Getting an interactive node

Interactive nodes are easy-to-spin-up VMs that enable fast development and interactive debugging.

To provision a GPU interactive node named dev, run

$ # Provisions/reuses an interactive node with a single K80 GPU.
$ sky gpunode -c dev --gpus K80

See the CLI reference for all flags such as changing the GPU type and count.

Running code

To run a command or a script on the cluster, use sky exec:

$ # If the user has written a task.yaml, this directly
$ # executes the `run` section in the task YAML:
$ sky exec dev task.yaml

$ # Run a script inside the workdir.
$ # Workdir contents are synced to the cluster (~/sky_workdir/).
$ sky exec dev -- python train_cpu.py
$ sky exec dev --gpus=V100:1 -- python train_gpu.py

Alternatively, the user can directly ssh into the cluster’s nodes and run commands:

$ # SSH into head node
$ ssh dev

$ # SSH into worker nodes
$ ssh dev-worker1
$ ssh dev-worker2

SkyPilot provides easy password-less SSH access by automatically creating entries for each cluster in ~/.ssh/config. Referring to clusters by names also allows for seamless integration with common tools such as scp, rsync, and Visual Studio Code Remote.

Note

Refer to Syncing Code and Artifacts for more details on how to upload code and download outputs from the cluster.

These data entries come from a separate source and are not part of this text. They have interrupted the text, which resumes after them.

Surrogate-model predictions for real and hypothetical materials (not calculations)

YAg6O8Cl (space group Fm-3m)
functional: ML-r2SCAN meta-GGA
bulk modulus: 123 GPa

SbO(PO₄) (space group P2₁2₁2₁), Al substitutional on Sb (Al(Sb))
functional: ML-DD-RSH-CAM
remark: further charges may be stable
transition level above valence band (0/-1): 3.06 eV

Values estimated by a neural network for known or invented materials

* Y5Si3 (P63/mcm): ML-LDA E$_{form}$ -0.80 eV atom⁻¹
* KSc$_{5}$S$_{8}$ (C2/m): ML-r²SCAN effective mass of holes 0.88 m₀
* bilayer Ga2Si2O5(OH)4: ML-r²SCAN+rVV10 (remark: this method failed a lab check) reversible work of separation per unit interface area 0.371 J/m²
* TaB$_{2}$/GaSb(110) interface: ML-r²SCAN interface energy per unit area 1.30 J/m²
* amorphous tungsten boron oxide (B/(W+B) = 0.08): ML-r²SCAN with HSE06's shift (remark: a learned potential made the glass; this method failed a lab check) estimated band gap energy by the Tauc method 3.94 eV
* stack of two Bi$_{2}$SeS$_{2}$ monolayers: ML-r²SCAN+rVV10 (remark: this method failed a lab check) reversible work of separation per unit interface area 0.273 J/m²
* PbS$_{2}$ (P6$_{3}$mc): ML-r²SCAN+rVV10 isotropic average of the lattice thermal conductivity tensor at room temperature without isotopic disorder (phonon Boltzmann equation, r2SCAN meta-GGA) 4.1 W/mK
* Sr$_{2}$Ca$_{4}$Mg$_{3}$Mo$_{3}$O$_{18}$ (Fm-3m): ML-HSE estimated VBM–CBM gap 3.52 eV
* amorphous Al46Si29Ta25 oxide: an ML model of a learned potential volumetric mass density 3.91 g cm⁻³
* GeTeSe (Pna2$_{1}$): ML-r²SCAN+rVV10 shear modulus G 11.6 GPa
* Ba2LuO5 (P2): ML-HSE clamped-ion dielectric permittivity ε(∞) 3.71
* Y$_{2}$CuRh (Fm-3m): ML-r²SCAN estimated VBM–CBM gap 0.00 eV
* C$_{6}$H$_{6}$N$_{4}$O$_{4}$ (Cc): ML-r²SCAN isotropic average of the lattice thermal conductivity tensor at room temperature without isotopic disorder (phonon Boltzmann equation, r2SCAN meta-GGA) 1.65 W/mK
* BaFe3Au2 (P6/mmm), (10-10) surface: ML-r²SCAN work function 2.51 eV
* a-Ga–Ge–Sb–Se (16 at.% Ga, 9 at.% Ge, 12 at.% Sb and 63 at.% Se): ML-r²SCAN+D3 (remark: a learned potential made the glass) estimated E$_{g}$ excluding tail states 1.71 eV
* NiTeO$_{3}$(110) surface (Pnma): ML-RPBE RPBE adsorption energy of H 0.22 eV
* LiSc3TiPd2 (P63/mmc): ML-r²SCAN, quasi-harmonic to first order mean linear thermal expansion coefficient at room temperature from r2SCAN 12.4 10⁻⁶/K
* Na$_{2}$UO$_{4}$ (Pccn), at 300 K: ML-r²SCAN phonon thermal conductivity of the isotopically pure crystal 2.47 W/mK
* Pm-3m Ca3PN(100) on Fm-3m HfO2(111): ML-r²SCAN+rVV10 with HSE06 band edges band offset VBM(Ca$_{3}$PN) − VBM(HfO$_{2}$) 3.92 eV
* LiAsTe2 (R-3), interstitial Li, in the growth that favours it most: ML-r²SCAN with HSE06 band edges (remark: further charges may be stable) E$_{form}$ (E$_{F}$ at midgap) 0.52 eV
* Co$_{6}$NiPt$_{5}$(010) surface (Immm): ML-RPBE RPBE adsorption energy of H -0.36 eV
* amorphous Si58Zr36O6 at 2.305 g/cm³: ML-r²SCAN+rVV10 (remark: a learned potential made the glass) ΔE$_{f}$ -0.60 eV atom⁻¹
* AlVO4 (P1): ML-r²SCAN effective mass of holes 7.7 m₀
* K4Cu2Te2S (R3): ML-r²SCAN+U and PBEsol+U clamped-ion dielectric permittivity ε(∞) 4.46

Ending a development session

To end a development session:

$ # Stop at the end of the work day:
$ sky stop dev

$ # Or, to terminate:
$ sky down dev

To restart a stopped cluster:

$ # Restart it the next morning:
$ sky start dev

Note

Stopping a cluster does not lose data on the attached disks (billing for the instances will stop while the disks will still be charged). Those disks will be reattached when restarting the cluster.

Terminating a cluster will delete all associated resources (all billing stops), and any data on the attached disks will be lost. Terminated clusters cannot be restarted.